1. The present rule is directed against two orders issued by the Deputy Commissioner of Palamau. The first hearing date, the 19th May 1908, runs as follows:
It appears from the report of Baba Matukdhari Singh, the Deputy Collector, that you are having an embankment (bandh) erected in Bhojepur Tuppay Utary, in consequence of which Kishnuput Ram and others inhabitants of that place, may suffer great loss, you are, therefore, ordered that you do at once stop the erection of the embankment or appear before me on the 29th May 1908, and show cause. Treat this as peremptory.
2. On the 29th May the second order was passed which was to the following effect:
3. I have directed the petitioner to stop work this year. At the beginning of next cold weather I will visit the place. Copy to Police for information.

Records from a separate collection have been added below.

formula  space group  method  result
Rb2MgHF3  Immm  ML-r2SCAN shifted to the HSE06 gap  ideal solar cell efficiency η (thickness L = 0.5 μm, direct absorption) 0.0 %
CuZnVO4  Imma  ML-r2SCAN  F_vib including zero-point energy at 50 K 63.2 meV/atom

Co₂Ga₂HfIr₂Ti [R3m]
functional: ML-r2SCAN
S-wave velocity VS: 2.5 km s⁻¹

CaPSiSr [P3̄]
functional: ML-r2SCAN
S-wave velocity VS: 3.2 km s⁻¹

BaIn₂LaPd₂ [P3̄m1]
functional: ML-r2SCAN
S-wave velocity VS: 1.2 km s⁻¹

MgO₂Sn [R3̄m]
functional: ML-r²SCAN+rVV10
S-wave velocity VS: 3.1 km s⁻¹

Au₃Pd₄V₂ [C2/m]
functional: ML-r2SCAN
S-wave velocity VS: 2.1 km s⁻¹

FeIr₁₂Pd₂Rh₆Zn₃ [P4/mmm]
functional: ML-r2SCAN
S-wave velocity VS: 2.8 km s⁻¹

Ag₂GaMnTe₄ [I4̄]
functional: ML-r²SCAN+rVV10
S-wave velocity VS: 1.2 km s⁻¹

Ge₂La₆SeTe₃ [C2/m]
functional: ML-r2SCAN
S-wave velocity VS: 2.3 km s⁻¹

FeRuTe₄ [P2/m]
functional: ML-r2SCAN
S-wave velocity VS: 3.0 km s⁻¹

wesselsite (CuO₁₀Si₄Sr)
functional: ML-r2SCAN
S-wave velocity VS: 3.4 km s⁻¹

Y2ScGaC3 [I213]
functional: ML-r2SCAN
S-wave velocity VS: 3.6 km s⁻¹

La2CaZrIr4 [P2/m]
functional: ML-r2SCAN
S-wave velocity VS: 1.8 km s⁻¹

BeHK₂S₄Sb [P1̄]
functional: ML-r²SCAN+rVV10
S-wave velocity VS: 2.1 km s⁻¹

weberite O₇Sb₂Sr₂
functional: ML-r2SCAN
S-wave velocity VS: 3.9 km s⁻¹

Sc₃Zr₂ [C2/c]
functional: ML-r2SCAN
S-wave velocity VS: 3.0 km s⁻¹

BaBiDy [I4/mmm]
functional: ML-r²SCAN+rVV10
S-wave velocity VS: 1.6 km s⁻¹

PtSb₂Si [C2/c]
functional: ML-r2SCAN
S-wave velocity VS: 2.5 km s⁻¹

InSi₂Y₂ [P4/mbm]
functional: ML-r2SCAN
S-wave velocity VS: 3.0 km s⁻¹

CrSb₂Zr₅ [I4/mcm]
functional: ML-r2SCAN
S-wave velocity VS: 2.8 km s⁻¹

Na₂Se [Fm3̄m]
functional: ML-r2SCAN
S-wave velocity VS: 2.5 km s⁻¹

Cr₄₈NiZn₇Zr₈ [Pm3̄]
functional: ML-r2SCAN
S-wave velocity VS: 3.3 km s⁻¹

CTaV [P3m1]
functional: ML-r2SCAN
S-wave velocity VS: 3.3 km s⁻¹

PdAgSb2 [P-3m1]
functional: ML-r2SCAN
S-wave velocity VS: 1.5 km s⁻¹

Ag₂BaCa₃Pt₆Si₉ [Cmcm]
functional: ML-r2SCAN
S-wave velocity VS: 2.5 km s⁻¹

Ba₄GaZn [P4/mmm]
functional: ML-r²SCAN+rVV10
S-wave velocity VS: 1.5 km s⁻¹

Cu₄SnSr [F4̄3m]
functional: ML-r2SCAN
S-wave velocity VS: 2.2 km s⁻¹

H₁₄Si₁₀ [R3c]
functional: ML-r²SCAN+rVV10
S-wave velocity VS: 2.2 km s⁻¹

BaBiGaO₄ [C2/m]
functional: ML-r2SCAN
S-wave velocity VS: 1.8 km s⁻¹

As₄MgPd₆ [P6̄m2]
functional: ML-r2SCAN
S-wave velocity VS: 1.6 km s⁻¹

Ag2MgSnSe3S [Cm]
functional: ML-r²SCAN+rVV10
S-wave velocity VS: 1.6 km s⁻¹

Al₂O₅Sr₂ [Fmmm]
functional: ML-r²SCAN+U
S-wave velocity VS: 3.9 km s⁻¹

Al₃Ba₅Mg₃Sr₄Zr₁₂ [P6̄m2]
functional: ML-r2SCAN
S-wave velocity VS: 2.1 km s⁻¹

K6CaMgCl10 (P222_1) was studied in ML-r2SCAN+rVV10, where its CBM effective mass equals 0.47 mₑ.

Within ML-r2SCAN+rVV10, Bi2TeSe3S3 (Pmc2_1) is found to have a CBM effective mass of 0.38 mₑ.

BaTeS3 (Pnma) was studied in ML-r2SCAN+rVV10, where its CBM effective mass equals 0.94 mₑ.

Within ML-r²SCAN, LiInWO5 (C2/c) is found to have a CBM effective mass of 1.11 mₑ.

SnFeAlO4 (P4_1) was studied in ML-r2SCAN+U, where its CBM effective mass equals 10.3 mₑ.

C9H9N3O5 (P21) was studied in ML-r2SCAN, without spin-orbit coupling, over all directions, where its CBM effective mass equals 10.0 mₑ.

Sr16AcBi8Sc7O48 (P-1) was studied in ML-r²SCAN, where its CBM effective mass equals 0.67 mₑ.

Within ML-r2SCAN+rVV10, C17H16Br2N2 (P2_1) is found to have a CBM effective mass of 6.1 mₑ.

Within ML-r2SCAN+rVV10, KBiWMoO8 (I-4) is found to have a CBM effective mass of 1.72 mₑ.

Within ML-r2SCAN+rVV10, Cs3K2CuBi2 (R-3m) is found to have a CBM effective mass of 0.192 mₑ.

Within ML-r2SCAN+rVV10, In4SiTe4Se2S (R3m) is found to have a CBM effective mass of 0.30 mₑ.

RaMnH3 (P63/mmc) was studied in ML-r²SCAN, where its CBM effective mass equals 0.81 mₑ.

Within ML-r²SCAN, CaY2F8 (P4/mmm) is found to have a CBM effective mass of 0.84 mₑ.

Within ML-r2SCAN+rVV10, sodium hexahydroxostannate (P-3) is found to have a CBM effective mass of 0.47 mₑ.

Within ML-r2SCAN+U, ZnCuPdPbO4 (P42/mnm) is found to have a CBM effective mass of 1.48 mₑ.

Within ML-r²SCAN, LaY2CuS2O3 (Aem2) is found to have a CBM effective mass of 0.80 mₑ.

Ca3PbSe4 (P-1) was studied in ML-r2SCAN+rVV10, where its CBM effective mass equals 0.38 mₑ.

Within ML-r2SCAN+U, Co2InAlO6 (Fdd2) is found to have a CBM effective mass of 1.62 mₑ.

Within ML-r2SCAN+rVV10, ZnH17C20S3N9 (C2/c) is found to have a CBM effective mass of 6.5 mₑ.

Within ML-r2SCAN+rVV10, H13C14Br3O9 (P-1) is found to have a CBM effective mass of 8.3 mₑ.

Li3Mg2CdBr9 (C2/c) was studied in ML-r2SCAN+rVV10, where its CBM effective mass equals 0.48 mₑ.

Within ML-r²SCAN, beryllium silicon nitride (P4_12_12) is found to have a CBM effective mass of 0.54 mₑ.

Within ML-r2SCAN+rVV10, PbAs2Te4 (C2/c) is found to have a CBM effective mass of 0.243 mₑ.

Within ML-r2SCAN+rVV10, C8H17BrN2 (P21) is found to have a CBM effective mass of 2.47 mₑ.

Approximate values from a learned model (not first-principles results):

compound	space group	system	functional	result
CNOF5	P1	-	ML-HSE06	estimated least direct gap 6.1 eV
CrGeNiO6	P4_2nm	temp. 300 K	ML-r2SCAN+U	lattice thermal conductivity (c) 14 W/(m K)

Estimates, from a fitted model

# ML-estimated melting point [kelvin]; ML-estimated Debye characteristic temperature [K]
LiNiBr3 = 836 176
GeRu2Ir = 1845 308
Ca2BiVS6 = 1237 251
Mg4P2O9 = 1768 668
MoCl6 = 394 170
Fe2Se3Br2N8 = 544 190
cubic BaEu (Pm-3m) = 1074 113
Ag2KSb = 912 149
AlSF = 1309 505
AgCd2AlSe4 = 1278 193
Rb2MnPr5O12 = 1687 326
Nb0.9V0.1C0.82 (Fm-3m) = 2947 654
CaCu6 = 1205 329
Y26Ru8Cd9 = 1245 246
HoOBr = 1703 234
Be0.08Cd0.92 = 578 184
Learned estimates of DFT results for known or invented materials (not simulated directly).

[ML-r2SCAN meta-GGA] Sr2Pd3O8 [C2/m]: average electron effective mass = 2.43 m_0
[ML-r2SCAN+rVV10] non-crystalline Al2O3-TiO2-ZrO2 (22.2 mol% TiO2 and 6.8 mol% ZrO2, balance Al2O3) (remark: a learned potential made the glass): gravimetric density = 3.42 g/cm^3
[ML-r2SCAN+U] trigonal TlCu3O2 [P-3m1], T/K = 300: lattice thermal conductivity κ_pure of isotopically pure material = 0.98 W/m-K
[ML-HSE06 with spin–orbit coupling] interface of AlxGa1−xAs (x = 0.4375) with InxAl1−xP (x = 0.375) (substrate: GaP(001)) (remark: this method failed a lab check): conduction band offset of In0.375Al0.625P with respect to Al0.4375Ga0.5625As = -0.30 eV
[ML-r2SCAN meta-GGA] amorphous Fe60Ni28P12 (remark: a learned potential made the glass; the modulus is about 15% above a fully relaxed glass's): Young's modulus E = 138 GPa
[ML-r2SCAN meta-GGA] (310) tetragonal La3Si2 surface [P4/mbm]: specific surface energy = 0.98 J m⁻²
[ML-r2SCAN meta-GGA] HfC2O5 [P1]: mh* = 2.45 m_0
[ML-r2SCAN meta-GGA] 6H-SiC(000-1)/Mg2Cu interface: interface energy per unit area = 1.44 J m⁻²
[ML-r2SCAN meta-GGA] Sc3RuTi [Amm2]: estimated Eg = 0.00 eV
[ML-r2SCAN meta-GGA] crystalline Re3W/a-Al2O3 gate stack (remark: a learned potential made the glass; this method failed a lab check): WF_eff = 4.63 eV
[ML-r2SCAN meta-GGA] monoclinic Mo2Al8Si [C2/m]: B0 = 130 GPa
[ML-r2SCAN meta-GGA] monoclinic WMoO6 [P21/c], V_O^{0} center, O-rich: E_form = 2.70 eV
[ML-r2SCAN meta-GGA] (11-2) monoclinic CuScSe2 surface [C2/m]: VBM depth below vacuum = 5.04 eV
[ML-r2SCAN+U] monoclinic MnSnVO6 [P21]: mh* = 2.90 m_0
[ML-r2SCAN meta-GGA] monoclinic TaNb4Au [P2/m], Ta–Au antisite pair, charge: 0: energy required to interchange two atoms on nearby lattice sites = 0.05 eV
[ML-r2SCAN meta-GGA] C5H4BrNO3 [Pna21], neutral Br vacancy, Br-rich: E_form = 1.73 eV
[ML-HSE06 with spin–orbit coupling] interface of GaAs1−xSbx (x = 0.875) with In0.25Al0.5625Ga0.1875As (substrate: GaAs(001)) (remark: this method failed a lab check): conduction band offset of In0.25Al0.5625Ga0.1875As with respect to GaAs0.125Sb0.875 = 0.08 eV
[ML-r2SCAN meta-GGA] crystalline HfZr/a-Al2O3 gate stack, with 4.5 O/nm² at the interface (remark: a learned potential made the glass; this method failed a lab check): WF_eff = 3.57 eV
[ML-r2SCAN meta-GGA] (100) monoclinic La4N2Se3 surface [C2/c], from the bulk band edges: VBM depth below vacuum = 5.27 eV
[ML-HSE06 with spin–orbit coupling] interface of Si1−xGex (x = 0.96875) with Si1−xGex (x = 0.75) (substrate: Si(001)) (remark: this method failed a lab check): conduction band offset of Si0.25Ge0.75 with respect to Si0.03125Ge0.96875 = -0.10 eV
[ML-r2SCAN meta-GGA] NbIrB3 [Cmcm], (010) surface: specific surface energy = 1.96 J m⁻²
[ML-r2SCAN meta-GGA] O-terminated diamond(111)/Ni interface: interface energy per unit area = -2.07 J m⁻²
[ML-r2SCAN meta-GGA] hexagonal Cr [P63/mmc], single iron impurity atom: ΔH_sol (elemental solute reference) = 0.46 eV
[an ML model of the study of a defect (r2SCAN, against HSE06's band edges)] monoclinic Ba2LaCrO6 [C2/m], V_O center (remark: further charges may be stable): defect formation energy at mid-gap under the most favorable growth conditions = -0.86 eV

Dy3SbO3 (space group #12); ML-r2SCAN meta-GGA; static dielectric constant κ: 25
Na4Cr2As2W2O19 (space group C2/c); ML-r2SCAN meta-GGA; ε∞: 3.7
cobalt boride (Co2B) (space group #140), (211) face; ML-RPBE; ΔE_O (RPBE): -0.3 eV
a-Se47Ge32Sb21; an ML model of a learned potential; mass density (ρ): 4.9 g/cm^3
hafnium cobalt carbide (Hf4CoC2) (space group #63); ML-r2SCAN meta-GGA; Drude plasma frequency: 2.6 eV
Ba3KI5 (space group P-6m2), (10-10) surface; ML-r²SCAN+rVV10; surface energy per unit area: 0.3 J/m2
BaMg5As4 (space group P-3m1), Y on Ba's site; ML-HSE06 hybrid DFT (remark: further charges may be stable); E(0/-1) - E_VBM: 1.6 eV
Ta3IrGa3 intermetallic (space group #63); ML-r2SCAN meta-GGA; formation energy: -0.4 eV/atom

Values estimated by a neural network for materials that may not exist.

Calculations on C₂GaKO₆ (No. 15) with ML-r2SCAN meta-GGA yield a static permittivity of 6.7.

With ML-HSEsol, we obtain for ordered NaAlTe₁.₅S₀.₅ (No. 63) a static permittivity of 10.2.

Properties predicted by machine learning for possibly hypothetical materials (not first-principles results)

According to ML-r2SCAN+rVV10, LaZnAs (space group I-43m) (at 300 K) has a frequency below which phonons contribute 50% of κ_L of 53.5 cm-1.

At the ML-r2SCAN+U+rVV10 level, CsZnBr₂Cl (space group P1̄, No. 2) (300 K) shows a frequency below which phonons contribute 50% of κ_L of 22.4 cm-1.

At the ML-r2SCAN level, Y21Sc3Al8S48 (space group P31m) (at 300 K) shows a frequency below which phonons contribute 50% of κ_L of 39.5 cm-1.

At the ML-r2SCAN+rVV10 level, BaCdTe2 (space group P-4m2) (at 300 K) shows a frequency below which phonons contribute 50% of κ_L of 32.3 cm-1.

At the ML-r2SCAN+rVV10 level, ZnInAlTe₄ (space group I4₁/amd, No. 141) (300 K) shows a frequency below which phonons contribute 50% of κ_L of 29.5 cm-1.

At the ML-r2SCAN level, La3SbSe3 (space group R3c) (at 300 K) shows a frequency below which phonons contribute 50% of κ_L of 48.8 cm-1.

At the ML-r2SCAN+rVV10 level, BaGeMgSe₃ (space group Pnma, No. 62) (300 K) shows a frequency below which phonons contribute 50% of κ_L of 37.2 cm-1.

According to ML-r2SCAN+U, BiFeTeO₆ (space group P3̄1c, No. 163) (300 K) has a frequency below which phonons contribute 50% of κ_L of 60.1 cm-1.

At the ML-r2SCAN level, Sr₂GaNbO₆ (space group Fm3̄m, No. 225) (300 K) shows a frequency below which phonons contribute 50% of κ_L of 150 cm-1.

According to ML-r2SCAN+rVV10, MgSe (space group P4₂/mnm, No. 136) (300 K) has a frequency below which phonons contribute 50% of κ_L of 51.9 cm-1.

At the ML-r2SCAN level, CsNbB2O6 (space group Pmn21) (at 300 K) shows a frequency below which phonons contribute 50% of κ_L of 95 cm-1.

According to ML-r2SCAN+rVV10, FrTl₄Cl₅ (space group Immm, No. 71) (300 K) has a frequency below which phonons contribute 50% of κ_L of 21.9 cm-1.

According to ML-r2SCAN+U, GaSbZrO6 (space group Amm2) (at 300 K) has a frequency below which phonons contribute 50% of κ_L of 85.0 cm-1.

According to ML-r2SCAN, AgCd2InSe4 (space group I-42m) (at 300 K) has a frequency below which phonons contribute 50% of κ_L of 21.5 cm-1.

At the ML-r2SCAN level, AgGaSeS (space group Cc) (at 300 K) shows a frequency below which phonons contribute 50% of κ_L of 33.9 cm-1.

According to ML-r2SCAN+U, CaZn3PtO6 (space group C2/m) (at 300 K) has a frequency below which phonons contribute 50% of κ_L of 60.1 cm-1.

According to ML-r2SCAN, BaCaOsO₈ (space group I4₁/a, No. 88) (300 K) has a frequency below which phonons contribute 50% of κ_L of 41.0 cm-1.

At the ML-r2SCAN+U level, NaMnInF₆ (space group P4₂nm, No. 102) (300 K) shows a frequency below which phonons contribute 50% of κ_L of 51.1 cm-1.

At the ML-r2SCAN level, LaF₃ (space group P6₃/m, No. 176) (300 K) shows a frequency below which phonons contribute 50% of κ_L of 56.6 cm-1.

At the ML-r2SCAN level, AgBSeS (space group Cc, No. 9) (300 K) shows a frequency below which phonons contribute 50% of κ_L of 50.2 cm-1.

According to ML-r2SCAN+rVV10, Ca₂GeTe₂Se₂ (space group P2₁/m, No. 11) (300 K) has a frequency below which phonons contribute 50% of κ_L of 34.3 cm-1.

At the ML-r2SCAN+U level, Mn₃W(PO₄)₆ (space group R3, No. 146) (300 K) shows a frequency below which phonons contribute 50% of κ_L of 58.0 cm-1.

At the ML-r2SCAN level, AsSe2 (space group Pa-3) (at 300 K) shows a frequency below which phonons contribute 50% of κ_L of 30.3 cm-1.

According to ML-r2SCAN, LiCd2Ge2SbP6 (space group C2) (at 300 K) has a frequency below which phonons contribute 50% of κ_L of 33.8 cm-1.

4. The rule was issued calling upon the Deputy Commissioner to show cause why his order, dated the 29th May 1908, should not be set aside on the ground that it is not clear from the proceedings adopted by the Deputy Commissioner under what provisions of law the order had been passed or with what object it had been passed.
5. We have read the explanation which has been furnished by the Deputy Commissioner. In that he states that the order was an executive order having for its object the prevention of a disturbance of the peace and that he was unable to specify any provision of the law under which he proceeded. In our opinion the rule must be made absolute and the order must be set aside. The only provisions of the law which would enable a Magistrate to pass an order somewhat of the description of that passed in the present case are those of Section 144 but it is clear that that section cannot apply to a case like the present where the object of the order appears to have been merely to prevent pecuniary loss to the opposite party. In support of this view we are supported by the decision of this Court in the case Prayag Singh v. The Empress 9 C. 103 which is a case somewhat similar to the present which was decided under the old Code, of which Section 518 was the section corresponding to the present Section 144. There is another late ruling in support of the same view Isab Mondal v. The Emperor 8 C.W.N. 373. These rulings clearly indicate that the proper remedy for a party aggrieved by an act such as the present is by an application or suit in the Civil Court, and by obtaining from that Court an injunction restraining the other party from carrying on the work which is likely to cause pecuniary loss.
6. We, therefore, make the rule absolute and set aside the order.